Perl Weekly Challenge: week 63

Make way for the champion.

Task #1

Define sub last_word($string, $regexp) that returns the last word matching $regexp found in the given string, or undef if the string does not contain a word matching $regexp.

Here’s the function definition:

sub last-word(Str $string, Regex $regex) {
	.return when $regex for $string.words.reverse
}

It stops looping as soon as it finds a word that matches. If it never finds such word, it doesn’t return anything, which evaluates to Nil. (There is no undef in Raku.)

Task #2

Given a word made up of an arbitrary number of x and y characters, that word can be rotated as follows: For the ith rotation (starting at i = 1), i % length(word) characters are moved from the front of the string to the end. Thus, for the string xyxx, the initial (i = 1) % 4 = 1 character (x) is moved to the end, forming yxxx. On the second rotation, (i = 2) % 4 = 2 characters (yx) are moved to the end, forming xxyx, and so on. […]

Your task is to write a function that takes a string of xs and ys and returns the minimum non-zero number of rotations required to obtain the original string.

This is a rather straightforward problem with a rather straightforward solution. You keep looping and modifying the string until you get back where you started — a repeat-until. But that’s not what I’m going to do. I’m going to solve this problem mathematically.

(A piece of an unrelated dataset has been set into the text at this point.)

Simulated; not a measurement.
{"formula": "K3CeSc2S6", "space_group": "C2/m", "property": "band gap", "method": {"name": "HSE06, without phonons or spin–orbit coupling", "program": "dft", "known_error": "We have no test on such magnets, and in our tests on 44 magnetic insulators of 3d metals HSE06 missed the measured gap by 0.7 eV on average."}, "notes": ["Coordinates of k are in the reciprocal axes of the conventional cell.", "The remaining notes are on the crystal's structure and ground state.", "r²SCAN leaves the 4f electron of trivalent Ce at the Fermi level, which can make an insulator a metal. A partly filled 4f shell has several states in r²SCAN, and a calculation can end in one that is up to 0.1 eV per atom above the lowest.", "r²SCAN can choose the wrong magnetic order, or give one to a crystal that really has none."], "caution": "The crystal's structure or ground state is in some doubt; see the notes after the results.", "values": {"band_gap_eV": 2.72, "gap_type": "direct", "valence_top_at": "zone-boundary point k = (0, 1, 0)", "conduction_bottom_at": "zone-boundary point k = (0, 1, 0)", "least_direct_gap_eV": 2.72}, "structure": {"cell": {"a": 6.873, "b": 11.908, "c": 7.64, "beta": 107.55}, "sites": [["K", "2a", 0, 0, 0], ["K", "4g", 0, 0.337, 0], ["Ce", "2d", 0, 0.5, 0.5], ["Sc", "4h", 0, 0.1672, 0.5], ["S", "4i", 0.2103, 0, 0.6968], ["S", "8j", 0.244, 0.3223, 0.6977]], "relaxed_in": "r²SCAN", "starting_structure": "a calculated one from the Alexandria database"}, "ground_state": {"method": "r²SCAN", "program": "dft", "energy_above_hull_meV_per_atom": 23, "band_gap_eV": 0.51, "magnetic_order": "ferromagnetic", "kind_of_order_is_decided_in_this_method": false}, "notes_on_the_results": {"notes": ["Both edges belong to the majority spin.", "The remaining notes are on the crystal's structure and ground state.", "The magnetic order is undecided, since the lowest states are too close to rank with confidence."]}, "run_times": {"this_property": ["HSE06 single point with band energies (12 atoms, 3×3×3 k-mesh, bands at 5 k-points, spin-polarised): 98 s on 16 vCPUs (AMD EPYC)."]}}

Suppose the number we’re looking for, i.e. the number of rotations necessary, is \(r\). Considering the fact that whole rotations and no roation are practically the same, by the time we’re done we’ve had made \(\sum\limits_{i=1}^r i = \frac{r(r+1)}{2}\) character transformations. Therefore, it seems that for any string of length \(n\), the number of rotations \(r\) is the smallest positive integer to satisfy \(n \mid \frac{r(r+1)}{2}\) (i.e. “\(n\) divides \(\frac{r(r+1)}{2}\)”). Knowing this, finding \(r\) is much easier.

More precisely, if a string of length \(n\) is the concatenation of \(\frac{n}{p}\) equal strings of length \(p\), it’s enough to rotate the first \(p\)-substring, because the rest of the string doesn’t need to change. So, the smallest \(r\) for \(n\) is the smallest \(r\) for the smallest \(p\).

Here’s an example:

$$xyxyxy \rightarrow yxyxyx \rightarrow yxyxyx \rightarrow xyxyxy$$

And here’s the script:

#!/usr/bin/env raku

say find-r “xyxyxy”;

sub find-r($string) {
	my $p = find-p $string;
	.return when $_ × ($_ + 1) ÷ 2 %% $p for 1..∞
}

sub find-p($string) {
	my $n = chars $string;
	.return when $string.substr(^$_) x $n ÷ $_ eq $string for |(1..$n ÷ 2).grep($n %% *), $n
}

Which gives 3.